There is a crime spree ongoing across Cleveland by a group of thugs with elemental weapons. Black Lightning has just returned to his hometown to fight back against this wave of terror. Unfortunately, the police aren’t ready to trust Jefferson Pierce. He’s up against both criminals and the police in this struggle for the soul Cleveland.
In the shadows, the original Tobias Whale is making moves, and Black Lightning may find himself in Whale’s path.
The cover says “A hero for today’s headlines,” but it’s pretty tentative in regard to said headlines. Where Falcon and Black Panther and the Crew lay the social commentary on smartly and Green Arrow lays it on heavy and haphazardly, Black Lightning lays it on lightly and nervously. The cops are indeed hostile towards Black Lightning, but it doesn’t really get into it beyond the broad hostility. It doesn’t really say anything about it. It doesn’t seem committed to the commentary, either.
The pacing is really fast, too. The plot moves haphazardly forward, and it doesn’t establish too much beyond the reason Black Lightning came back to Cleveland: the fact that he has an ally on the police force, and that there is another Tobias Whale who is muscular instead of fat.
And then Whale has a sister whom he kills shortly after she is introduced.
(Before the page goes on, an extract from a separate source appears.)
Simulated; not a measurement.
{"formula": "K2AgU2Se6", "space_group": "C2/m", "property": "relaxed structure and formation energy", "method": {"name": "r²SCAN+rVV10", "program": "dft", "known_error": "On compounds of Pa to Cm in our tests, with or without rVV10, it missed over 50 measured formation enthalpies by 0.07 to 0.08 eV per atom and 147 volumes by 2.2% on average. Its competing phases and elements may have used any of our builds. Put on one zero, their energies agreed within 0.13 meV per atom in nine of ten, but about one magnetic run in fifty ended in another state."}, "notes": ["A learned potential took the relaxation's first steps, and DFT finished it. No distortion of lower symmetry was looked for, except any that an order of spins or orbitals brings, so the crystal may be unstable against one.", "The values with spin–orbit coupling rest on a further run, with no atom moved and the spins started along c. All the others leave it out. With Pa to Cm we haven't tested the coupling's effect on the formation energy against measurement, and it can differ much between functionals and between programs.", "The hull is built from a list of measured and predicted phases of these elements, in the same method. Most of those were relaxed by a learned potential and then loosely by DFT, which in a few left the potential's cell as it was.", "In our tests the cohesive energies of 22 transition metals missed by 0.4 eV per atom on average, and a compound carries its elements' errors in proportion.", "In our tests the cohesive energies of Th to Cm missed by up to 1 eV per atom.", "A label such as Se1 counts that element's sites, in the structure's order.", "The formation energy is relative to bcc K, fcc Ag, α-U and trigonal Se.", "Our list of phases has no other structure of this formula, so none was compared.", "A partly filled 5f shell has several states in r²SCAN, and a calculation can end in one that is up to 0.1 eV per atom above the lowest, with another gap and another ranking of the magnetic orders.", "The moments on uranium are the spins alone, without the orbital moment, which opposes the spin and is usually as large or larger. The real moments on uranium, and their order, may be quite different, or they may vanish.", "Uranium has no stable isotope, so this crystal is radioactive.", "Its two gaps alone don't show whether spin–orbit coupling has inverted the bands.", "With spin–orbit coupling a gap in r²SCAN+rVV10 is usually too narrow, unless the bands are inverted, so it needn't be nearer the real one than the gap without.", "r²SCAN+rVV10 can choose the wrong magnetic order, or give one to a crystal that really has none."], "caution": "Some of these results are doubtful; see the notes after them.", "values": {"formation_energy_eV_per_atom": -1.302, "energy_above_hull_meV_per_atom": 50, "cohesive_energy_eV_per_atom": 4.32, "band_gap_eV": 0.17, "gap_is_direct": true, "least_direct_gap_eV": 0.17, "density_g_per_cm3": 5.63, "volume_Å3_per_atom": 30.45, "magnetic_order": "ferromagnetic", "kind_of_order_is_decided_in_this_method": false, "net_moment_μB_per_formula_unit": 3.0, "formation_energy_with_spin_orbit_eV_per_atom": -1.315, "band_gap_with_spin_orbit_eV": 0.05, "dimensions_of_bonding": 3, "is_polar": false, "nearest_neighbours_Å": {"U–Se": 2.78, "Ag–Se": 2.92, "K–Se": 3.26}, "neighbours": {"K": "6 Se (2 at 3.26 and 4 at 3.29 Å) [KSe₆ octahedron, angles 75 to 107°]", "Ag": "6 Se (2 at 2.92 and 4 at 2.96 Å) [AgSe₆ octahedron, angles 85 to 95°]", "U": "6 Se (4 at 2.78 and 2 at 2.81 Å) [USe₆ octahedron, angles 85 to 92°]", "Se1": "2 U at 2.78 Å, 1 Ag at 2.92 Å and 2 K at 3.29 Å", "Se2": "2 U at 2.78 and 2.81 Å, 1 Ag at 2.96 Å and 2 K at 3.26 and 3.29 Å"}, "shortest_distances_of_other_pairs_Å": {"K–K": 3.89}, "lowest_mixture_of_other_formulas": [{"formula": "KAgUSe3", "space_group": "Cmcm", "share_of_atoms": 0.545, "formation_energy_eV_per_atom": -1.264, "structure_is_from": "OQMD"}, {"formula": "KU2Se6", "space_group": "Immm", "share_of_atoms": 0.273, "formation_energy_eV_per_atom": -1.362, "structure_is_from": "the Materials Project"}, {"formula": "K2USe3", "space_group": "C2/m", "share_of_atoms": 0.182, "formation_energy_eV_per_atom": -1.606, "structure_is_by_analogy": true}], "energy_above_that_mixture_meV_per_atom": 50}, "structure": {"cell": {"a": 7.062, "b": 12.396, "c": 7.958, "beta": 105.92}, "sites": [["K", "4g", 0, 0.1569, 0], ["Ag", "2c", 0, 0, 0.5], ["U", "4h", 0, 0.335, 0.5], ["Se", "4i", 0.286, 0, 0.2961], ["Se", "8j", 0.24, 0.1759, 0.7054]], "relaxed_in": "r²SCAN+rVV10", "before_relaxation": {"source": "a calculated one from the Alexandria database", "space_group": "C2/m", "cell": {"a": 7.053, "b": 12.607, "c": 8.143, "beta": 105.6}, "sites": [["K", "4g", 0, 0.1576, 0], ["Ag", "2c", 0, 0, 0.5], ["U", "4h", 0, 0.3355, 0.5], ["Se", "4i", 0.2839, 0, 0.3017], ["Se", "8j", 0.2386, 0.1795, 0.7014]]}}, "notes_on_the_results": {"notes": ["Through its 6 Se, Ag shares edges with 6 U. Through its 6 Se, U shares edges with 3 Ag and 3 U. That count leaves out K.", "The magnetic order is undecided, since an order that lay near or below parallel spins in rougher runs has no final run on this structure.", "The band gap is direct, at the zone-boundary point k = (0, 1, 0.5). Both edges of the gap belong to the majority spin. The conduction bands are as low at the zone-boundary point k = (0, 1, 0), to within 0.01 eV. r²SCAN puts the filled 5f levels of uranium too high and the empty ones too low, so the real gap may be much wider than r²SCAN's. Here k is in the reciprocal axes of the conventional cell."]}, "run_times": {"relaxation_and_ground_state": ["The learned potential PET-OMat, first guess at the structure, which DFT may not use (11 atoms): 7 s on 4 vCPUs (Intel Xeon).", "r²SCAN+rVV10 single point (11 atoms, 30 k-points, spin-polarised): 43 s on 4 vCPUs (Intel Xeon).", "r²SCAN+rVV10 single point, 19 runs: from 10 s (11 atoms, 160 k-points, spin-polarised, light settings) to 4.5 min (22 atoms, 144 k-points, spin-polarised) on 16 vCPUs, summing to 23 min.", "r²SCAN+rVV10 relaxation, 4 runs (spin-polarised): from 3.5 min (11 atoms, 288 k-points, 2 steps) to 10 min (22 atoms, 32 k-points, 7 steps) on 16 vCPUs (Intel Xeon), summing to 25 min.", "r²SCAN+rVV10 single point, 6 runs (spin-polarised): from 25 s (22 atoms, 80 k-points, light settings) to 2.1 min (11 atoms, 294 k-points) on 16 vCPUs, summing to 6.0 min.", "r²SCAN+rVV10 single point with band energies, 3 runs (11 atoms, spin-polarised): from 33 s (48 k-points, bands at 19 k-points) to 76 s (140 k-points, bands at 198 k-points) on 16 vCPUs (Intel Xeon), summing to 2.8 min.", "r²SCAN+rVV10+SOC single point with band energies, 2 runs (11 atoms, 48 k-points): 77 s (with a search for the band edges over many further k-points) and 78 s (bands at 19 k-points) on 16 vCPUs (Intel Xeon).", "Together these used 16 vCPU-hours."]}}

Trust me, I get it. Comics don’t have an especially long runtime. 20 pages can be really hard to work with. However, people do manage to make it work in these constrictions, and this comic doesn’t really do it.
That’s not to say that this comic is bad or unreadable. Black Lightning is a great character, and Tony Isabella definitely understands him. Jefferson even makes a lot of dad-puns in the form of teacher jokes, and that adds a nice bit of flavor to his character.
Clayton Henry’s art is mostly quite good here, too. It’s eye-catching and energetic, but the body proportions do get a bit weird at times. The ankles especially get a bit too small — it can look like some characters are balancing on toothpicks. However, the art is good beyond that, and Pete Pantazis’s color work helps each page pop.
I’m definitely a fan of Black Lightning, but this comic doesn’t make great use of the character. I respect the attempt to be culturally relevant, especially making use of the term “DWB.” However, the pacing is overenergized, and the social commentary feels shallow. If you like Black Lightning, feel free to pick this one up. However, I can’t recommend this one to everyone.